The National Saving and Investment Identity

Problems

Imagine that the U.S. economy finds itself in the following situation: a government budget deficit of $100 billion, total domestic savings of $1,500 billion, and total domestic physical capital investment of $1,600 billion. According to the national saving and investment identity, what will be the current account balance? What will be the current account balance if investment rises by $50 billion, while the budget deficit and national savings remain the same?

Table provides some hypothetical data on macroeconomic accounts for three countries represented by A, B, and C and measured in billions of currency units.
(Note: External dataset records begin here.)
Simulation summary

Within vdW-DF-C09, hexagonal ScIrGa in P-62m (remark: doubtful: it includes the strain energy of another functional's geometry) is found to have a formation energy per atom of -0.8 eV/atom.
Within MACE-MPA-0 (machine-learned potential), orthorhombic PtAl₃ in Pnma is found to have a formation energy per atom of -0.7 eV/atom.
First-principles data

r²SCAN+rVV10 predicts that Cs$_{3}$Ca$_{2}$Br$_{7}$ [I4/mmm] has a volume of 38 Å^3/atom.

As measured, AlOCl (Pmmn) has a volume of 16.71 Å³/atom (diffraction). r²SCAN+D4 predicts that aluminum oxide chloride (AlOCl) [Pmmn] has a volume of 15 Å^3/atom.

r²SCAN+rVV10 predicts that FrAgAt$_{2}$ [P4/nmm] has a volume of 45 Å^3/atom.

r2SCAN meta-GGA predicts that Lu$_{2}$CoTcO$_{6}$ [P2$_{1}$/m] has a volume of 11 Å^3/atom.

r²SCAN+U predicts that CdFe$_{2}$F$_{6}$ [C2/m] has a volume of 13 Å^3/atom.

As measured, K2PdP2 (Cmcm) has a volume of 26.05 Å³/atom (diffraction). DFT (PBE) gives K$_{2}$PdP$_{2}$ [Cmcm] a volume of 27 Å^3/atom.

r2SCAN meta-GGA predicts that SrSiTeO6 [P-31c] has a volume of 13 Å^3/atom.

r2SCAN meta-GGA gives BaPbMn2O6 [P63/mmc] a volume of 12 Å^3/atom.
Computed values

With r2SCAN+U, we obtain for Na2NiF6 in P321 a bulk modulus of 38 GPa, a shear modulus of 13 GPa and a Young's modulus of 36 GPa.

Calculations on RbLuAgTe4 in P4/nmm with DFT (PBEsol) yield a bulk modulus of 35 GPa, a shear modulus of 15 GPa and a Young's modulus of 38 GPa.

With r2SCAN meta-GGA, we obtain for ZnBe2N2 in Imm2 a bulk modulus of 75 GPa, a shear modulus of 26 GPa and a Young's modulus of 70 GPa.

Calculations on BiAu3I6 in R3 with r2SCAN+rVV10 yield a bulk modulus of 17 GPa, a shear modulus of 7 GPa and a Young's modulus of 17 GPa.

Calculations on Na3La5Sb6 in R3 with r2SCAN+rVV10 yield a bulk modulus of 44 GPa, a shear modulus of 21 GPa and a Young's modulus of 55 GPa.

With r2SCAN meta-GGA, we obtain for ScTiSi2 in Pbcm a bulk modulus of 126 GPa, a shear modulus of 85 GPa and a Young's modulus of 209 GPa.

With r2SCAN meta-GGA, we obtain for NaAlSiO4 in I-4 a bulk modulus of 62 GPa, a shear modulus of 36 GPa and a Young's modulus of 90 GPa. In the lab, NaAlSiO4 (calcium ferrite type, Pnma) shows a bulk modulus of 185 GPa (polycrystal, third-order Birch-Murnaghan fit, K' refined, diamond anvil cell XRD). In the lab, NaAlSiO4 (nepheline, P63) shows a shear modulus of 28.2 GPa (natural mineral, Southeast Tuva) and a Young's modulus of 77.4 GPa (natural mineral, Vishnevya Mts).

Calculations on Ta2NiP in Pnma with r2SCAN meta-GGA yield a bulk modulus of 249 GPa, a shear modulus of 130 GPa and a Young's modulus of 333 GPa.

1. tetragonal PbCd$_{7}$Be$_{8}$Te$_{16}$ (space group P$\bar{4}$): an optimally tuned hybrid (PBE-based) tuned fraction of short-range exact exchange 30.6 %, second central moment of the Wannier function used in the tuning procedure 4.71 Å²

Calculations on BiSbSe$_{2}$I$_{2}$ in Pmn2$_{1}$ with PBE+D3(BJ) yield a calculated width of the largest electronic gap close to E$_{F}$ of 1.366 eV and a calculated highest occupied to lowest unoccupied eigenvalue gap of 1.366 eV.
With LAK, we obtain for O substituting for N (ON) in HfMoN$_{2}$ in P-6m2 (1 in 18) (remark: doubtful: it includes the strain energy of another functional's geometry) an energy of substitution of -1.04 eV.
Calculations on Si substituting for As (SiAs) in In$_{4}$AlGaP$_{4}$As$_{2}$ in P2 (1 in 4) with GGA-PBEsol yield a calculated width of the largest electronic gap close to E$_{F}$ of 0.458 eV and a calculated highest occupied to lowest unoccupied eigenvalue gap of 0.000 eV.
Calculations on a (100)-oriented surface of TiMo in Cmmm (7.8 Å film) with r²SCAN (remark: doubtful: it includes the strain energy of another functional's geometry) yield an E$_{surf}$ of 2.60 J/m².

Mn₂Ti Laves phase, +1% biaxial strain in the (0001) plane by PET-OMat-S (machine-learned potential) => total energy per atom referenced to zero strain 2.201 meV/atom, ⟨σ_∥⟩ (tension positive) 2.747 GPa
ordered W₀.₅Mo₀.₅Se₀.₅Te₁.₅ [P3m1, no. 156], -1.5% biaxial strain in the (0001) plane by rev-vdW-DF2 => total energy per atom referenced to zero strain 5.973 meV/atom, ⟨σ_∥⟩ (tension positive) -2.644 GPa
MoW₂Si₆ [Fmmm, no. 69], +0.75% uniaxial strain along [001] by DFT (PBEsol) => total energy per atom referenced to zero strain 1.123 meV/atom, uniaxial stress (+ tensile, − compressive) 3.534 GPa
ordered Si₀.₅Ge₀.₅O₂ [I4₁md, no. 109], +1% uniaxial strain along [001] by PET-MAD-S 1.6 (machine-learned potential) => total energy per atom referenced to zero strain 1.389 meV/atom, uniaxial stress (+ tensile, − compressive) 5.134 GPa
ordered Sn₀.₂₅Si₀.₂₅Ge₀.₅ [P4̄m2, no. 115], +2.4% uniaxial strain along [001] by DFT (PBEsol) => total energy per atom referenced to zero strain 2.735 meV/atom, uniaxial stress (+ tensile, − compressive) 1.347 GPa
Ni₃Pd₄ [R3̄m, no. 166], +3% biaxial strain in the (0001) plane, other dimensions held by MEAM (force field) => total energy per atom referenced to zero strain 29.28 meV/atom, ⟨σ_∥⟩ (tension positive) 10.63 GPa
KSbSe₂ [P2/c, no. 13], +1.5% uniaxial strain along [001] by PET-OMat-S (machine-learned potential) => total energy per atom referenced to zero strain 0.831 meV/atom, uniaxial stress (+ tensile, − compressive) 0.495 GPa
ordered Ga₀.₇₅Al₀.₂₅P [R3m, no. 160], +2.4% biaxial strain in the (0001) plane, other dimensions held by GFN1-xTB (tight binding) => total energy per atom referenced to zero strain 12.68 meV/atom, ⟨σ_∥⟩ (tension positive) 3.596 GPa
ordered GaSe₀.₇₅S₀.₂₅ [P3m1, no. 156], -1.5% biaxial strain in the (0001) plane by PET-OMAD-S+D3(BJ) (machine-learned potential) => total energy per atom referenced to zero strain 4.100 meV/atom, ⟨σ_∥⟩ (tension positive) -2.044 GPa
ordered Hf₀.₇₅Zr₀.₂₅O₂ [Pmm2, no. 25], +1.6% biaxial strain in the (001) plane, other dimensions held by PET-OMat-S (machine-learned potential) => total energy per atom referenced to zero strain 10.29 meV/atom, ⟨σ_∥⟩ (tension positive) 8.764 GPa
PdCoFe₂ [Cmmm, no. 65], -1% biaxial strain in the (010) plane by PET-OMat-S (machine-learned potential) => total energy per atom referenced to zero strain 0.556 meV/atom, ⟨σ_∥⟩ (tension positive) -0.689 GPa
ZnCa₅O₆ [P6̄m2, no. 187], +1.5% biaxial strain in the (0001) plane by rigid-ion Morse (force field) => total energy per atom referenced to zero strain 4.278 meV/atom, ⟨σ_∥⟩ (tension positive) 2.732 GPa
B₁₂GeC₂ [Cm, no. 8], +1.2% uniaxial strain along [001] by DFT (PBEsol) => total energy per atom referenced to zero strain 1.564 meV/atom, uniaxial stress (+ tensile, − compressive) 5.561 GPa
NiCo₂RuSi₈ [R3m, no. 160], -1% biaxial strain in the (10-10) plane by PET-OMat-S (machine-learned potential) => total energy per atom referenced to zero strain 1.582 meV/atom, ⟨σ_∥⟩ (tension positive) -1.886 GPa
Ta₂HfC₃ [C2/m, no. 12], +1.5% uniaxial strain along [010] by PET-OMat-S (machine-learned potential) => total energy per atom referenced to zero strain 3.447 meV/atom, uniaxial stress (+ tensile, − compressive) 6.317 GPa
anti-rutile dititanium nitride, -2.4% biaxial strain in the (001) plane, other dimensions held by MACE-MPA-0 (machine-learned potential) => total energy per atom referenced to zero strain 22.54 meV/atom, ⟨σ_∥⟩ (tension positive) -13.15 GPa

In Table, private household saving is SH, tax revenue is T, government spending is G, and investment spending is I.

A B C
SH 700 500 600
T 00 500 500
G 600 350 650
I 800 400 450
Macroeconomic Accounts
  1. Calculate the trade balance and the net inflow of foreign saving for each country.
  2. State whether each one has a trade surplus or deficit (or balanced trade).
  3. State whether each is a net lender or borrower internationally and explain.

Imagine that the economy of Germany finds itself in the following situation: the government budget has a surplus of 1% of Germany’s GDP; private savings is 20% of GDP; and physical investment is 18% of GDP.

  1. Based on the national saving and investment identity, what is the current account balance?
  2. If the government budget surplus falls to zero, how will this affect the current account balance?